An alternate idea was to tie Pluto to a tether at the Nevada Test Site. (“That would have been some tether,” dryly observed another scientist at the lab.) Finally, what do you do with a highly radioactive missile once it’s been tested? Dumping it in the ocean was the solution offered back then. And it is probably Putin’s preferred solution now.
Ultimately, in the United States, cooler heads prevailed. Six weeks after the successful static test of Livermore’s nuclear engine in Nevada in July 1964, the Pentagon pulled the plug on Pluto.
Intercontinental-range ballistic missiles promised to destroy targets in the Soviet Union well before Pluto got to them, with equal certainty and a lot fewer associated risks. SLAM, its critics said, stood for “slow, low and messy.”
But Pluto, it seems, has risen again, this time in a Russian incarnation – a nuclear-powered Frankenstein, a flying Chernobyl.
Putin’s Skyfall cruise missile also has a seagoing sibling: a giant nuclear-powered torpedo, dubbed Poseidon, designed to destroy US port cities with a multi-megaton blast.
Poseidon bears a striking resemblance to the idea that Russia’s Nobel Prize-winning physicist, Andrei Sakharov, came up with in the early 1960s. When Sakharov told a Soviet admiral of his proposal, however, the latter was “shocked and disgusted by the idea of merciless mass slaughter.”

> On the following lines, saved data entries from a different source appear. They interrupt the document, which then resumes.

cubic Laves phase MgCu$_2$; SCAN; density of states within about 0.4 eV of the Fermi level: 0.373 states/eV per atom
W$_3$SiC$_4$ [P$\bar{4}$3m, No. 215]; DFT (PBEsol); density of states within about 0.4 eV of the Fermi level: 0.495 states/eV per atom; shear modulus (Hill average): 71.00 GPa; Young's modulus (Hill average): 195.1 GPa; highest zone-centre vibration of the computed cell: 747.3 cm⁻¹; energy of mixing from SiC and WC in the F-43m structure: 153.3 meV/atom; Poisson's ratio (Hill average): 0.374
AlB2-type YB$_2$ [P6/mmm, No. 191], neutral Y vacancy (VY), 24 atoms per supercell; DFT (r2SCAN); density of states within about 0.4 eV of the Fermi level: 0.250 states/eV per atom
HfZrTi2Si8 [Cm], Sb substituting for Si (site 5 of 6), 1 in 16; DFT (PBE); density of states within about 0.4 eV of the Fermi level: 0.349 states/eV per atom
TiW2NbSi4 [Pmm2], neutral W vacancy (next to 6 Si, 4 Ti and 2 W), 32-atom cell; DFT (PBEsol); density of states within about 0.4 eV of the Fermi level: 0.521 states/eV per atom
LaAg$_2$ [Fd$\bar{3}$m, No. 227], neutral native Ag interstitial (Ag$_\text{i}$), 24 atoms per supercell; DFT (PBE); density of states within about 0.4 eV of the Fermi level: 0.735 states/eV per atom
AlB2-type VB$_2$, P at the B position (P$_\text{B}$), 1/16 substitution; DFT (PBEsol); density of states within about 0.4 eV of the Fermi level: 0.448 states/eV per atom
GaAl$_5$As$_6$ [C2/m, No. 12]; DFT (LDA); density of states within about 0.4 eV of the Fermi level: 0.285 states/eV per atom
ordered HfS$_{0.5}$SeTe$_{0.5}$, nanosheet; r2SCAN+rVV10; density of states within about 0.4 eV of the Fermi level: 0.078 states/eV per atom
ordered W$_{0.5}$Mo$_{0.5}$Te$_2$ [Pm, No. 6]; DFT (PBE); density of states within about 0.4 eV of the Fermi level: 0.333 states/eV per atom
TiS2, sheet; DFT (LDA); density of states within about 0.4 eV of the Fermi level: 0.191 states/eV per atom
Fe3Co2Ni [P4/mmm], Pt substituting for Fe (next to 4 Co, 6 Fe and 4 Ni), 16.7% Pt; DFT (PBEsol); density of states within about 0.4 eV of the Fermi level: 0.947 states/eV per atom; spin polarisation near the Fermi level: -54.58 %; net spin moment of the cell: 21.8 μB; largest spin moment on one atom: 2.905 μB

Feeling “utterly abashed,” the physicist abandoned the concept and never raised it again. “I’m no longer worried that someone may pick up on the idea,” Sakharov wrote in his memoirs, published in 1990. “It doesn’t fit in with current military doctrines, and it would be foolish to spend the extravagant sums required.”
If so, Putin’s ploy is reminiscent of Soviet Premier Nikita Khrushchev’s hollow Cold War boast that the USSR was turning out ICBMs “like sausages.” (As Khrushchev’s son, Sergei, later observed, his father wasn’t exactly lying: The Soviets weren’t making sausages then, either.)
Of course, flying nuclear reactors and giant nuclear-armed undersea drones could do a lot of damage to cities if they really existed and were ever used. But the real danger of Putin’s Potemkin arsenal is that it will – as Khrushchev’s boast did decades ago – spark a US overreaction and lead to pressure to revive ideas like Livermore’s Pluto and Sakharov’s Poseidon: forgotten relics of Cold War 1.0 that are best left dead and buried.